From: David Buchanan (DBuchanan@ClassicalRadio.org)
Date: Mon Apr 14 2003 - 01:26:10 BST
Wim and Sam and y'all:
Wim said:
Needless to say that the book in which he expounds these ideas meets with
a lot of criticism among ordinary believers of his church (and gives others,
who have drifted away from it, some hope again that Calvin's 'semper
reformanda' -keep reforming- is still being taken seriously by some in the
Reformed Churches).
dmb says:
Meets with a lot of criticism? I'm sure he does. Based on what you posted,
Kuitert looks like my favortie kind of theologian. And maybe Sam can rest
easy and end the quest for a Campbellesque theologian here. It looks alot
like mythology to me and if it were a bet, I'd pay up. He's in a little
danger of trading a anthropomorphic god image for an abstract god image, but
mostly I think he;'s right on. .... On the matter of Calvin's 'semper
rerformanda'.... Maybe I'm only reminded and there is no real connection,
but it this idea of continuous reformation seems to serve the evolutionary
process well. It reminds me of a particular image of the hero archetype. I
forget where it came from, probably campbell or jung. In any case, this
image has the hero as one who "continuously shatters the crystalizations of
the moment". Here the hero is sort of a condensed image of the cutting edge
of the evolutionary process itself. In privious times maybe they'd think of
it as shattering the cyrstaline spheres on the journey to the highest
heaven. In our time we might think of it like breaking out into larger and
newer worlds, and as each new world becomes too confining, too much like a
prison instead of a home, the hero shatters that world too.
Wim said:
I fully agree with his plea to demythologize religion and God.
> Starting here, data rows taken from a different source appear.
Crystal; Symmetry; System; measured; Method; Remark; Result
Cd3S2Te; Cm; Mn_Cd (next to 3 S and 1 Te), 1/15 substitution; -; hybrid DFT (HSE06); -; "computed maximum gap around the Fermi energy 1.418 eV; computed HOMO-LUMO gap 1.418 eV; total spin magnetic moment of the cell 5 Bohr magnetons; max. atomic spin moment m_s 4.478 Bohr magnetons"
Pb3Cd3S4Se2; Cm; V_Pb[0] (site 1 of 3), 36-atom host supercell; -; hybrid DFT (HSE06); -; "computed maximum gap around the Fermi energy 1.473 eV; computed HOMO-LUMO gap 0.058 eV"
Mg3Pb4S7; R-3m; V_Pb[0] (site 2 of 2), 42-atom host supercell; -; hybrid DFT (HSE06); -; "computed maximum gap around the Fermi energy 0.821 eV; computed HOMO-LUMO gap 0.000 eV"
BaSr5TiO8; P1; close pair; -; hybrid DFT (HSE06); -; "computed maximum gap around the Fermi energy 4.205 eV; computed HOMO-LUMO gap 4.205 eV; pair binding energy (negative = bound) -0.108 eV"
Ge2OF4; Cc; H_i[0], 28-atom host supercell; -; hybrid DFT (HSE06); doubtful; computed maximum gap around the Fermi energy 2.300 eV
Y2MnSnO6; R3; -; -; r2SCAN+rVV10; -; "computed maximum gap around the Fermi energy 1.659 eV; computed HOMO-LUMO gap 1.659 eV"
2H-barium nickelate; -; Be_O, 1/18 substitution; -; DFT (r2SCAN); -; "computed maximum gap around the Fermi energy 0.464 eV; computed HOMO-LUMO gap 0.092 eV"
Ca8AuBi5; I-4; Na_Ca (site 1 of 2), 12.5% Na doping; -; DFT (r2SCAN); -; "computed maximum gap around the Fermi energy 0.541 eV; computed HOMO-LUMO gap 0.000 eV"
HgTl2F2; I4/mmm; -; -; r2SCAN+SOC; -; "computed maximum gap around the Fermi energy 1.082 eV; computed HOMO-LUMO gap 1.082 eV"
Na2LiTlCl6; R3; -; -; DD-r2SCANH; doubtful; computed maximum gap around the Fermi energy 5.559 eV
copper zinc silicon sulfide; Pmn2_1; -; band gap 3.04 eV (orthorhombic, wurtzite-derived); TM; -; "computed maximum gap around the Fermi energy 1.505 eV; computed HOMO-LUMO gap 1.505 eV"
K4CdBr6; R-3c; V_Cd[0], 44-atom host supercell; -; DFT-LDA; -; "computed maximum gap around the Fermi energy 3.073 eV; computed HOMO-LUMO gap 0.029 eV"
PbAt2; C2/m; Te_At, 1/24 substitution; -; rVV10; -; "computed maximum gap around the Fermi energy 1.254 eV; computed HOMO-LUMO gap 0.000 eV"
beta-SeO2; Pmc21; As substituting for Se (site 1 of 2), 1 in 8; -; rVV10; doubtful: the moment doesn't fit the electron count, so bands are partly filled on this k-mesh; "computed maximum gap around the Fermi energy 2.181 eV; computed HOMO-LUMO gap 0.000 eV"
MnBiSe2I; C2/m; -; -; r2SCAN+rVV10; not the ground state; "computed maximum gap around the Fermi energy 1.204 eV; computed HOMO-LUMO gap 1.204 eV"
K3NiO2; P41212; neutral K vacancy (4-fold site), 24-atom cell; -; hybrid DFT (HSE06); doubtful; computed maximum gap around the Fermi energy 1.049 eV
SrPO3F; P21/c; -; -; GW (G0W0@r2SCAN); -; "computed maximum gap around the Fermi energy 8.649 eV; computed HOMO-LUMO gap 8.649 eV"
Mg8O2AsS5; Cm; far pair; -; HSEsol; -; "computed maximum gap around the Fermi energy 1.411 eV; computed HOMO-LUMO gap 1.082 eV; total spin magnetic moment of the cell 2 Bohr magnetons; max. atomic spin moment m_s 0.465 Bohr magnetons"
H2CuSe2O6; P2_1/c; Cr_Cu, 1/4 substitution; -; hybrid DFT (HSE06); not the ground state; "computed maximum gap around the Fermi energy 2.107 eV; computed HOMO-LUMO gap 0.069 eV; total spin magnetic moment of the cell 5 Bohr magnetons; max. atomic spin moment m_s 2.589 Bohr magnetons"
ordered Hf0.75Zr0.25O2; Pm; -; -; DFT (PBEsol); -; "computed maximum gap around the Fermi energy 3.153 eV; computed HOMO-LUMO gap 3.153 eV"
GaAl2PAs2; P3m1; S_P (next to 1 Al and 3 Ga), 1/8 substitution; -; hybrid DFT (HSE06); doubtful; computed maximum gap around the Fermi energy 1.269 eV
Pb3TiSn2O9; P3m1; -; -; hybrid DFT (HSE06); -; "computed maximum gap around the Fermi energy 3.877 eV; computed HOMO-LUMO gap 3.877 eV"
magnesium oxide; P3m1; -; MgO (phase not stated): band gap 7.8 eV (bulk value, approximate); DD-RSH-CAM; -; "computed maximum gap around the Fermi energy 7.468 eV; computed HOMO-LUMO gap 7.468 eV"
Cd18SnSe17; R3m; -; -; hybrid DFT (HSE06); doubtful; computed maximum gap around the Fermi energy 0.307 eV
CaMgTaN3; P2_1/m; H_i[0], 24-atom host supercell; -; hybrid DFT (HSE06); -; "computed maximum gap around the Fermi energy 1.678 eV; computed HOMO-LUMO gap 0.000 eV"
Cd3Ga2GeO8; Cm; -; -; DFT-LDA; -; "computed maximum gap around the Fermi energy 0.497 eV; computed HOMO-LUMO gap 0.497 eV"
HfSn3S8; Pm; -; -; DD-PBE0; -; "computed maximum gap around the Fermi energy 1.110 eV; computed HOMO-LUMO gap 1.110 eV"
ZnBiO3; P-1; V_Zn[0] (site 3 of 4), 40-atom host supercell; -; DSH+SOC; -; "computed maximum gap around the Fermi energy 1.464 eV; computed HOMO-LUMO gap 0.000 eV"
ordered GaP0.5Sb0.5; I-42d; S_P, 1/10 substitution; -; r2SCAN+SOC; -; "computed maximum gap around the Fermi energy 0.947 eV; computed HOMO-LUMO gap 0.000 eV"
wurtzite zinc selenide; -; Sb_Se, 1/18 substitution; undoped ZnSe (hexagonal, P63mc): band gap 2.79 eV; DFT-LDA; -; "computed maximum gap around the Fermi energy 0.841 eV; computed HOMO-LUMO gap 0.000 eV"
zinc metasilicate ilmenite; -; -; -; hybrid DFT (HSE06); -; "computed maximum gap around the Fermi energy 5.914 eV; computed HOMO-LUMO gap 5.914 eV"
ordered Ge0.125Si0.875; P1; -; -; LMBJ; -; "computed maximum gap around the Fermi energy 1.141 eV; computed HOMO-LUMO gap 1.141 eV"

I disagree with his alternative: identifying 'god' via 'spirit' (that
temporarily lives within man) with 'the power of the Word'. According to me
this 'postmodern emptiness' he tries to overcome is created by the very
'power of the word' that is turned against itself, making all meaning of all
words relative and contentious. It is not with words that this emptiness can
be overcome, but by the direct experience itself which these words refer to.
I do capitalize 'God' (or I avoid it by writing about 'divine guidance' if I
expect it to be misunderstood by those I write with), because as proper noun
it refers to (points to the moon of) the highest and most valuable we can
experience: direct, personal, intimate relationships.
DMB says:
Hmmm. I don't think he is identifying god with 'spirit' or 'the power of the
word' so much as you suggest. You seem to suggest that your emphasis on
experience over words is some kind of disagreement with kuitert, but here
are just a few lines from the article that strongly suggest otherwise.
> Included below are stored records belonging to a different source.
First-principles data

compound & symmetry & case & lab value & functional & remark & result \\
\hline
Au1 Bi1 Cs2 I6 & P4/mmm & - & - & GGA-PBEsol & - & mean atomic volume 42.9 Å³ per atom \\
Na3 Sb1 & P6$_3$/mmc & using the Na$_3$As cell parameters & Na3 Sb1 (hexagonal, Na3As type, P63/mmc): band gap = 1.1 eV (n-type) & GGA-PBE & - & theoretical smallest valence-to-conduction band gap at the same k-point 0.881 eV \\
Ni2Cu3 & C2/m & +1.5% biaxial strain in the (100) plane & - & PET-MAD-S 1.6 (machine-learned potential) & - & mean atomic volume 11.1 Å³ per atom \\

"god should be transcendence or otherwise he isn't god."
"If anyone means with God that we experience transcendence, I agree!"
"trancendence happens, occurs, befalls you in an experience..."
As you can see, he's talking about experience too, not of 'intimate
relationships' though. He's talking about transcendent experience.
Wim said:
It seems to me that his treatment of mythology, theology and transcendence
is very relevant to our discussion whether mythology and theology refer to
social or intellectual patterns of value (or both) and how they relate to
DQ. ...Could Kuitert's 'only real experience that does matter and that is
universal' and his 'transcendence' refer to Pirsig's DQ? ...
His explanation that neither mythology nor theology 'leads one to real
transcendence' fits in with the idea that DQ is not to be found even in the
highest quality intellectual patterns of value. They can never do more than
'point at the moon'.
DMB says:
Yes. I think the experience Kuitert is talking about is what we'd call an
unmediated experience in MOQese. That's why we don't find DQ even at the
highest levels of sq, because those are, by definition, mediated
experiences. What were talking about is a mystical experience, maybe
something like the one Pirsig had in the teepee....
Thanks for your time,
DMB
Ask yourself yourself this question; What would Jesus bomb?